__Your objective__: Write out all the entries below without any change.

━━━ Data in this exercise

DFT results

NaTaO2 (P21/m)
functional: r2SCAN
average volume per atom: 11.1 Å³/atom

AlSb7O19 (C2), ISPIN = 1
functional: r2SCAN
average volume per atom: 11.2 Å³/atom

barium copper tin selenide (Ba3Cu2Sn2Se8) (I-42d)
functional: HSE06
average volume per atom: 29.7 Å³/atom

lithium beryllium aluminum sulfide (LiBe2AlS4) (I-42m)
functional: r2SCAN
average volume per atom: 16.8 Å³/atom

intermetallic MnHg2In4Pb2 (P2/m)
functional: r2SCAN
average volume per atom: 26.4 Å³/atom

copper manganese telluride (CuMn2Te3) (Imm2)
functional: r2SCAN
average volume per atom: 29.0 Å³/atom

CuReO4 (copper(I) perrhenate) (I-4)
functional: r2SCAN+U
average volume per atom: 22.6 Å³/atom

AgAuSiSe3 (P2_1/c)
functional: r2SCAN+rVV10
average volume per atom: 26.1 Å³/atom

KGeNbO5 (P-1)
functional: r2SCAN+rVV10
average volume per atom: 13.2 Å³/atom

lithium magnesium aluminum oxide (LiMgAlO3) (Imm2)
functional: r2SCAN
average volume per atom: 8.3 Å³/atom

intermetallic PdBe2 (Fd-3m)
functional: LDA
average volume per atom: 9.6 Å³/atom

potassium vanadium tungsten oxide (KVWO6) (Pna2_1)
functional: r2SCAN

━━━━━━

__Written response__:
DFT results

NaTaO2 (P21/m)
functional: r2SCAN
average volume per atom: 11.1 Å³/atom

AlSb7O19 (C2), ISPIN = 1
functional: r2SCAN
average volume per atom: 11.2 Å³/atom

barium copper tin selenide (Ba3Cu2Sn2Se8) (I-42d)
functional: HSE06
average volume per atom: 29.7 Å³/atom

lithium beryllium aluminum sulfide (LiBe2AlS4) (I-42m)
functional: r2SCAN
average volume per atom: 16.8 Å³/atom

intermetallic MnHg2In4Pb2 (P2/m)
functional: r2SCAN
average volume per atom: 26.4 Å³/atom

copper manganese telluride (CuMn2Te3) (Imm2)
functional: r2SCAN
average volume per atom: 29.0 Å³/atom

CuReO4 (copper(I) perrhenate) (I-4)
functional: r2SCAN+U
average volume per atom: 22.6 Å³/atom

AgAuSiSe3 (P2_1/c)
functional: r2SCAN+rVV10
average volume per atom: 26.1 Å³/atom

KGeNbO5 (P-1)
functional: r2SCAN+rVV10
average volume per atom: 13.2 Å³/atom

lithium magnesium aluminum oxide (LiMgAlO3) (Imm2)
functional: r2SCAN
average volume per atom: 8.3 Å³/atom

intermetallic PdBe2 (Fd-3m)
functional: LDA
average volume per atom: 9.6 Å³/atom

potassium vanadium tungsten oxide (KVWO6) (Pna2_1)
functional: r2SCAN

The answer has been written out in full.